Montecito, a 90-minute drive from Los Angeles, has long been popular with the wealthy. Charlie Chaplin was among the investors who built the Montecito Inn in 1928 as an upscale getaway for Hollywood stars. And a century later, down the road from Mungerville, Los Angeles developer Rick Caruso this summer will be opening what he says is Southern California’s only five-star resort on the beach. The site wasn’t damaged in the mudslides.
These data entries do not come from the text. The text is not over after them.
First-principles data

Crystal  Space group  System  Method  Remark  Result  observed
SnIn2CdP4  #121  (103) surface  r2SCAN  -  surface energy 0.75 J/m2  -
Cu2AgPS4  #31  -  derived from a search for surface states (r²SCAN)  may differ on a face or cut of like energy  share of the crystal's semilocal gap that the face keeps 100 %  -
H10B2N2  Pc  -  HSE06  -  calculated band gap 7.53 eV  -
BiSbTe3  #160  -  rev-vdW-DF2  -  energy of formation -0.16 eV/atom  -
InPtSc  #189  -  r2SCAN  -  bulk modulus 122 GPa  -
Ca3Bi2O  Cmcm  (130) surface  r2SCAN  -  surface energy 0.57 J/m2  -
Au2NaRb2  #71  -  r2SCAN  -  net moment 0.00 μB/atom  -
MgZn15Si8O40  P1  -  r2SCAN  -  volume 13.6 Å³/atom  -
GaHf2C  #194  -  PBEsol  -  bulk modulus 150 GPa  -
LaFe3(BO3)4  R32  -  r²SCAN+U  -  net moment 0.00 μB/atom  -
Ni3Np2Si  #194  -  r2SCAN  -  elongation of the equilibrium shape 1; flatness of the equilibrium shape 1  -
Na2LiAlP2  Ibam  -  r²SCAN+rVV10  -  density 2.09 g/cm³; energy above competing phases 7 meV/atom; cohesive energy 3.22 eV/atom  -
ZnTa2O6  P42/mnm  -  r2SCAN  -  static permittivity 39.6  ZnTa2O6 (Pbcn): static permittivity = 38 (ceramic, microwave frequency)
Ba5Zn2(BO3)4F2  C2/c  -  HSE06  -  calculated least direct gap 5.46 eV; calculated band gap with spin-orbit coupling 5.40 eV; density 4.95 g/cm³; energy above competing phases 7 meV/atom  -
stannite-type SnCdCu2Te4  -  (001) surface  the study of adsorption in BEEF-vdW (on RPBE's structures)  -  spread of the adsorption energy of H over BEEF-vdW's ensemble 0.17 eV; spread of the adsorption energy of S over BEEF-vdW's ensemble 0.09 eV; spread of the adsorption energy of H less that of S over BEEF-vdW's ensemble 0.11 eV  -
Al16Pd7Sc6  #225  -  r2SCAN  the magnetic order is undecided  net moment 0.12 μB/atom  -
B2 ZnTi  -  (110) surface  r2SCAN  -  adsorption energy of H by r2SCAN -1.13 eV; adsorption energy of S by r2SCAN -3.32 eV; adsorption energy of H less that of S by r2SCAN 2.19 eV  -
ZnIO4H  #9  -  r²SCAN+rVV10  -  energy of formation -0.85 eV/atom  -
W2LaCsO8  #15  -  HSE06  -  volume 14.8 Å³/atom  -
Zn3Cu2Sr  #191  -  r2SCAN  -  bulk modulus 75 GPa  -
Mg9Si5  #176  -  HSE06  -  calculated band gap 0.17 eV  -
Ba2Ru7O18  P-1  interstitial Co  r2SCAN  may include the filling of a band  binding energy of one added Co atom 0.25 eV  -
NiTeO4  P21/c  (11-1) surface  HSE06, as a correction to r²SCAN+U+rVV10  -  ionisation energy by HSE06 8.81 eV; electron affinity by HSE06 at the most stable face 6.12 eV  -
baghdadite (ZrCa3Si2O9)  -  -  r2SCAN  -  energy of formation -3.40 eV/atom  -
Mo5Nb  #65  Cu in dilute solid solution  r2SCAN  -  heat of solution of Cu 1.27 eV; heat of solution of Cu at saturation 1.27 eV; change of volume by one atom of Cu -5.3 Å³; excess of the heat at saturation over that from the element 0.00 eV  -
Al2S3  #167  -  r2SCAN  -  energy of formation -1.21 eV/atom  Al2S3 (P61): formation enthalpy = -724 kJ/mol (single crystal, 298 K)
AlFe3Sc2  #194  (0001) surface  r2SCAN  on (0001), O next to Sc, H to Fe and Sc  barrier to splitting adsorbed H2O in r2SCAN 0.35 eV; transition-state energy for splitting H2O in r2SCAN -0.673 eV  -
BiK2Cl5  #62  -  DD-RSH-CAM with spin-orbit coupling  -  calculated band gap 4.94 eV  -
Ga2Ag2SeS3  #5  -  DD-RSH-CAM with spin-orbit coupling  -  calculated band gap 2.55 eV  -
Cr2PdMg28CaO32  #42  -  HSE06  -  volume 9.6 Å³/atom  -
BSe  #166  start: r²SCAN  G0W0@r²SCAN  -  least direct gap by G0W0 from r2SCAN 4.35 eV; excess of the least direct gap over the band gap by G0W0 from r2SCAN 1.27 eV  -
CuNiBa6  #163  -  r2SCAN  -  volume 50.4 Å³/atom  -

The rains and flooding struck the community after it had just escaped relatively unscathed from the largest wildfire in modern California history, which raged through the region last month. The Thomas Fire burned the vegetation on the mountains above Montecito, causing a torrent of exposed soil and debris to wash down on the houses below when heavy rains hit. The 17 deaths hit particularly hard in a tight-knit town of about 9,000 people.
“What is devastating is that we lost so many lives,” Winfrey said Thursday on the talk show of Ellen DeGeneres, also a resident of Montecito. “It’s such a tiny, little community and nobody would have expected that after we survived the fires that we would have this devastation with the mudslides so soon.”
She described how some of her neighbors had to be rescued from their roofs and that their houses were “just gone” after a 300-foot wide stream of mud ripped through them.
Actor Jeff Bridges’ home was among those caught up in the mudslides.
“Our home has been severely damaged, but we are safe, and so thankful for that and for the first responders who are working tirelessly to save people,” Bridges said in a Twitter post.
Berkshire’s Munger didn’t respond to a request for comment sent to an assistant on any damage to his property.
Among the fatalities is Rebecca Riskin, a Montecito real estate agent who worked for a number of celebrities.
“She was an icon among other Realtors,” said Mark Lomas, an agent with Sotheby’s International Realty. “We’re a small community and everybody knows everybody. Most people are kind of in shock.”
Damage from the mudslides could conservatively be in the hundreds of millions of dollars, said Ralph McLaughlin, chief economist with real estate website Trulia.
Homeowners with earthquake insurance may be covered for damage from the mudslide, but many people in the area may not have this kind of insurance, which can be expensive, according to McLaughlin.
Although the “double whammy” of the fires and the mudslides may have some short-term impact on the local real estate market, McLaughlin expects there to be no-long term repercussions because of the natural appeal of the area for the wealthy.
“Santa Barbara is an extremely nice place with a fantastic climate and world-class beaches,” McLaughlin said. “Those with money will rebuild and continue to want to live there.”